• REQUIREMENT:
Every line of the material is to be duplicated precisely.

• INFORMATION SHOWN:

------------------------------------------------------------

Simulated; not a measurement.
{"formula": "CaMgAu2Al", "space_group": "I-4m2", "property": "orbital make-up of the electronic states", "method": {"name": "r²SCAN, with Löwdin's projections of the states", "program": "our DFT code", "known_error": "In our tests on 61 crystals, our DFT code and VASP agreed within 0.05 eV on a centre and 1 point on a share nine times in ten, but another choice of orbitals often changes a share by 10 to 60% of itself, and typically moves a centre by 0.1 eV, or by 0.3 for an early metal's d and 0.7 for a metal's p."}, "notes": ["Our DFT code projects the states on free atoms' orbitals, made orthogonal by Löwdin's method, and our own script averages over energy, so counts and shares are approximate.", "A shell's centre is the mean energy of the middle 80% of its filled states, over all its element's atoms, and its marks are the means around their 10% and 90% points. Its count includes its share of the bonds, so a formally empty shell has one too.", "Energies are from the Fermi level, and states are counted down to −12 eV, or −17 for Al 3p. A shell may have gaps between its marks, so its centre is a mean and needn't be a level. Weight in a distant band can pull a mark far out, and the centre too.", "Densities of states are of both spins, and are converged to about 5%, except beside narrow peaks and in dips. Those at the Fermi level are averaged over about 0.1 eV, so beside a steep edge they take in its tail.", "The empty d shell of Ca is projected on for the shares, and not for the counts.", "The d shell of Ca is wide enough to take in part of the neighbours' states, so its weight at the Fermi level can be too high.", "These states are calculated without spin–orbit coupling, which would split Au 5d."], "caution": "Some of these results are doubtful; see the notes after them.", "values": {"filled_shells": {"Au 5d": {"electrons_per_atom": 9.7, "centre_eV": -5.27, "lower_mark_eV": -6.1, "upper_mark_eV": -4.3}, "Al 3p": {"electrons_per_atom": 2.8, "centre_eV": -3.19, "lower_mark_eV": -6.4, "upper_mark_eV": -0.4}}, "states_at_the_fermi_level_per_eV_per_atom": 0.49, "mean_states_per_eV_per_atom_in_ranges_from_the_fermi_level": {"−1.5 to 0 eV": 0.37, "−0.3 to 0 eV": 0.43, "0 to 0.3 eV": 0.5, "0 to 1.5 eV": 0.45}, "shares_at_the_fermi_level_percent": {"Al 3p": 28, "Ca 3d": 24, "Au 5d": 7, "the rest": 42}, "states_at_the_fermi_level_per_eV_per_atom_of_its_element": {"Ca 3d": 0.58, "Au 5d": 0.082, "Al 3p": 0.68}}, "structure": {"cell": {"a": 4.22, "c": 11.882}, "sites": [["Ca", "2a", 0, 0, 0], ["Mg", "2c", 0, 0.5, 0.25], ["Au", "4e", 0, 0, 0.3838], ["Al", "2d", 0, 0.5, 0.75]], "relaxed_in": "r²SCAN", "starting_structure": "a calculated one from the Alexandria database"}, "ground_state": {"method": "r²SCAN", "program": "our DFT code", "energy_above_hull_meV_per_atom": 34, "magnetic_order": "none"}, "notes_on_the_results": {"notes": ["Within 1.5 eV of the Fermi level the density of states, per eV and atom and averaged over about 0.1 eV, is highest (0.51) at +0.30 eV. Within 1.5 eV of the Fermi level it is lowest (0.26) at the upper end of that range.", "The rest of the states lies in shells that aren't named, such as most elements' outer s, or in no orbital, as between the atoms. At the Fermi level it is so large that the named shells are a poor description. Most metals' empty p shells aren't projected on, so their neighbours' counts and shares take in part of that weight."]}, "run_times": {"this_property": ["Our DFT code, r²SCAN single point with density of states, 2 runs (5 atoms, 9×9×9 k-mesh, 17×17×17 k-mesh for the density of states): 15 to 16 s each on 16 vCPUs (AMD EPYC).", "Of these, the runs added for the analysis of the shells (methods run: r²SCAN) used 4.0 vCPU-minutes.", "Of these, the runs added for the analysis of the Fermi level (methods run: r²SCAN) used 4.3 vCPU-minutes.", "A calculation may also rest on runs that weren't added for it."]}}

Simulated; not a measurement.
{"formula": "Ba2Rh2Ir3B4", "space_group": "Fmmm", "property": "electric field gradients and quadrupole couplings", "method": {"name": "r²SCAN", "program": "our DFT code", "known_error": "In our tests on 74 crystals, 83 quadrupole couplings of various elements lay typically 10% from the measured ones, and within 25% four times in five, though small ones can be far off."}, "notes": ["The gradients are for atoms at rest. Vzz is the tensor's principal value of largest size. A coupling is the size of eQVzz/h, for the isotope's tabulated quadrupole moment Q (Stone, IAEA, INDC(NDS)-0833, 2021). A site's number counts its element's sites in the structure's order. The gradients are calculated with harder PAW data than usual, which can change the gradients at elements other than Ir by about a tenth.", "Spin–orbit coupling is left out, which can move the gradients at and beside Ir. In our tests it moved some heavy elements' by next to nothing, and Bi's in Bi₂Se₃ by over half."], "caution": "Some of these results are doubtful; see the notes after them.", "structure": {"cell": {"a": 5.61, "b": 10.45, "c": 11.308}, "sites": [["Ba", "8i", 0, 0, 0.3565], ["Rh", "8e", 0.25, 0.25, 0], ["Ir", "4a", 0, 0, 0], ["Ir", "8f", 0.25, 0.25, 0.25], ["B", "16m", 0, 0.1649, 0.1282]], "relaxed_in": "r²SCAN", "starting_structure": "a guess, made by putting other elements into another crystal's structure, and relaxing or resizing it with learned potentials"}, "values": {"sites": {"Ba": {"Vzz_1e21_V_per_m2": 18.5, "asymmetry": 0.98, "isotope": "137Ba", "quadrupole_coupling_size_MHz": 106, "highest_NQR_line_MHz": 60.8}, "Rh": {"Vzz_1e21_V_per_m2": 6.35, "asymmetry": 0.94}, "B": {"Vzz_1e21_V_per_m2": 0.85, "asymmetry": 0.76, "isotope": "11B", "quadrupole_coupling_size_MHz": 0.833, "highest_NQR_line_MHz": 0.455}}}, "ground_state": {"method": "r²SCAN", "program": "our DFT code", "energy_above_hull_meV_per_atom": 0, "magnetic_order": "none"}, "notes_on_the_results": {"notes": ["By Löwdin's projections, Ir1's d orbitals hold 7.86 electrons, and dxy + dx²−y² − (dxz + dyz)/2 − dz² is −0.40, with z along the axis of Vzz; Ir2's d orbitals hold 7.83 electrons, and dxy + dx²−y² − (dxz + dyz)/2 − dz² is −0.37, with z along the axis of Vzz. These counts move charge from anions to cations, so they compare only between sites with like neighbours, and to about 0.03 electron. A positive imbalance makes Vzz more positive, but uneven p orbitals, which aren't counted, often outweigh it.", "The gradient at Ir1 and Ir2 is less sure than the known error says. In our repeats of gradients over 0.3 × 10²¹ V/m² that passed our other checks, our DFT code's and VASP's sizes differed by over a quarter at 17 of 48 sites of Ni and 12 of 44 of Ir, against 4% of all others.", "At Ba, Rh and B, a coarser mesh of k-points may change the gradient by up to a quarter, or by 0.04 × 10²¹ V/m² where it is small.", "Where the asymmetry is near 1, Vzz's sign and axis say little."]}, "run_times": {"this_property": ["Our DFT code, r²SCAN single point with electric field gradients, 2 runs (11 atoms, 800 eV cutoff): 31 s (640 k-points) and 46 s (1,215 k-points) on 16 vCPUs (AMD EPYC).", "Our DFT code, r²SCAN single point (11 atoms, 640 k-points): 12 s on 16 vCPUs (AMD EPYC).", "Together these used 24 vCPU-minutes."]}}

------------------------------------------------------------

• EXERCISE RESULT:
Simulated; not a measurement.
{"formula": "CaMgAu2Al", "space_group": "I-4m2", "property": "orbital make-up of the electronic states", "method": {"name": "r²SCAN, with Löwdin's projections of the states", "program": "our DFT code", "known_error": "In our tests on 61 crystals, our DFT code and VASP agreed within 0.05 eV on a centre and 1 point on a share nine times in ten, but another choice of orbitals often changes a share by 10 to 60% of itself, and typically moves a centre by 0.1 eV, or by 0.3 for an early metal's d and 0.7 for a metal's p."}, "notes": ["Our DFT code projects the states on free atoms' orbitals, made orthogonal by Löwdin's method, and our own script averages over energy, so counts and shares are approximate.", "A shell's centre is the mean energy of the middle 80% of its filled states, over all its element's atoms, and its marks are the means around their 10% and 90% points. Its count includes its share of the bonds, so a formally empty shell has one too.", "Energies are from the Fermi level, and states are counted down to −12 eV, or −17 for Al 3p. A shell may have gaps between its marks, so its centre is a mean and needn't be a level. Weight in a distant band can pull a mark far out, and the centre too.", "Densities of states are of both spins, and are converged to about 5%, except beside narrow peaks and in dips. Those at the Fermi level are averaged over about 0.1 eV, so beside a steep edge they take in its tail.", "The empty d shell of Ca is projected on for the shares, and not for the counts.", "The d shell of Ca is wide enough to take in part of the neighbours' states, so its weight at the Fermi level can be too high.", "These states are calculated without spin–orbit coupling, which would split Au 5d."], "caution": "Some of these results are doubtful; see the notes after them.", "values": {"filled_shells": {"Au 5d": {"electrons_per_atom": 9.7, "centre_eV": -5.27, "lower_mark_eV": -6.1, "upper_mark_eV": -4.3}, "Al 3p": {"electrons_per_atom": 2.8, "centre_eV": -3.19, "lower_mark_eV": -6.4, "upper_mark_eV": -0.4}}, "states_at_the_fermi_level_per_eV_per_atom": 0.49, "mean_states_per_eV_per_atom_in_ranges_from_the_fermi_level": {"−1.5 to 0 eV": 0.37, "−0.3 to 0 eV": 0.43, "0 to 0.3 eV": 0.5, "0 to 1.5 eV": 0.45}, "shares_at_the_fermi_level_percent": {"Al 3p": 28, "Ca 3d": 24, "Au 5d": 7, "the rest": 42}, "states_at_the_fermi_level_per_eV_per_atom_of_its_element": {"Ca 3d": 0.58, "Au 5d": 0.082, "Al 3p": 0.68}}, "structure": {"cell": {"a": 4.22, "c": 11.882}, "sites": [["Ca", "2a", 0, 0, 0], ["Mg", "2c", 0, 0.5, 0.25], ["Au", "4e", 0, 0, 0.3838], ["Al", "2d", 0, 0.5, 0.75]], "relaxed_in": "r²SCAN", "starting_structure": "a calculated one from the Alexandria database"}, "ground_state": {"method": "r²SCAN", "program": "our DFT code", "energy_above_hull_meV_per_atom": 34, "magnetic_order": "none"}, "notes_on_the_results": {"notes": ["Within 1.5 eV of the Fermi level the density of states, per eV and atom and averaged over about 0.1 eV, is highest (0.51) at +0.30 eV. Within 1.5 eV of the Fermi level it is lowest (0.26) at the upper end of that range.", "The rest of the states lies in shells that aren't named, such as most elements' outer s, or in no orbital, as between the atoms. At the Fermi level it is so large that the named shells are a poor description. Most metals' empty p shells aren't projected on, so their neighbours' counts and shares take in part of that weight."]}, "run_times": {"this_property": ["Our DFT code, r²SCAN single point with density of states, 2 runs (5 atoms, 9×9×9 k-mesh, 17×17×17 k-mesh for the density of states): 15 to 16 s each on 16 vCPUs (AMD EPYC).", "Of these, the runs added for the analysis of the shells (methods run: r²SCAN) used 4.0 vCPU-minutes.", "Of these, the runs added for the analysis of the Fermi level (methods run: r²SCAN) used 4.3 vCPU-minutes.", "A calculation may also rest on runs that weren't added for it."]}}

Simulated; not a measurement.
{"formula": "Ba2Rh2Ir3B4", "space_group": "Fmmm", "property": "electric field gradients and quadrupole couplings", "method": {"name": "r²SCAN", "program": "our DFT code", "known_error": "In our tests on 74 crystals, 83 quadrupole couplings of various elements lay typically 10% from the measured ones, and within 25% four times in five, though small ones can be far off."}, "notes": ["The gradients are for atoms at rest. Vzz is the tensor's principal value of largest size. A coupling is the size of eQVzz/h, for the isotope's tabulated quadrupole moment Q (Stone, IAEA, INDC(NDS)-0833, 2021). A site's number counts its element's sites in the structure's order. The gradients are calculated with harder PAW data than usual, which can change the gradients at elements other than Ir by about a tenth.", "Spin–orbit coupling is left out, which can move the gradients at and beside Ir. In our tests it moved some heavy elements' by next to nothing, and Bi's in Bi₂Se₃ by over half."], "caution": "Some of these results are doubtful; see the notes after them.", "structure": {"cell": {"a": 5.61, "b": 10.45, "c": 11.308}, "sites": [["Ba", "8i", 0, 0, 0.3565], ["Rh", "8e", 0.25, 0.25, 0], ["Ir", "4a", 0, 0, 0], ["Ir", "8f", 0.25, 0.25, 0.25], ["B", "16m", 0, 0.1649, 0.1282]], "relaxed_in": "r²SCAN", "starting_structure": "a guess, made by putting other elements into another crystal's structure, and relaxing or resizing it with learned potentials"}, "values": {"sites": {"Ba": {"Vzz_1e21_V_per_m2": 18.5, "asymmetry": 0.98, "isotope": "137Ba", "quadrupole_coupling_size_MHz": 106, "highest_NQR_line_MHz": 60.8}, "Rh": {"Vzz_1e21_V_per_m2": 6.35, "asymmetry": 0.94}, "B": {"Vzz_1e21_V_per_m2": 0.85, "asymmetry": 0.76, "isotope": "11B", "quadrupole_coupling_size_MHz": 0.833, "highest_NQR_line_MHz": 0.455}}}, "ground_state": {"method": "r²SCAN", "program": "our DFT code", "energy_above_hull_meV_per_atom": 0, "magnetic_order": "none"}, "notes_on_the_results": {"notes": ["By Löwdin's projections, Ir1's d orbitals hold 7.86 electrons, and dxy + dx²−y² − (dxz + dyz)/2 − dz² is −0.40, with z along the axis of Vzz; Ir2's d orbitals hold 7.83 electrons, and dxy + dx²−y² − (dxz + dyz)/2 − dz² is −0.37, with z along the axis of Vzz. These counts move charge from anions to cations, so they compare only between sites with like neighbours, and to about 0.03 electron. A positive imbalance makes Vzz more positive, but uneven p orbitals, which aren't counted, often outweigh it.", "The gradient at Ir1 and Ir2 is less sure than the known error says. In our repeats of gradients over 0.3 × 10²¹ V/m² that passed our other checks, our DFT code's and VASP's sizes differed by over a quarter at 17 of 48 sites of Ni and 12 of 44 of Ir, against 4% of all others.", "At Ba, Rh and B, a coarser mesh of k-points may change the gradient by up to a quarter, or by 0.04 × 10²¹ V/m² where it is small.", "Where the asymmetry is near 1, Vzz's sign and axis say little."]}, "run_times": {"this_property": ["Our DFT code, r²SCAN single point with electric field gradients, 2 runs (11 atoms, 800 eV cutoff): 31 s (640 k-points) and 46 s (1,215 k-points) on 16 vCPUs (AMD EPYC).", "Our DFT code, r²SCAN single point (11 atoms, 640 k-points): 12 s on 16 vCPUs (AMD EPYC).", "Together these used 24 vCPU-minutes."]}}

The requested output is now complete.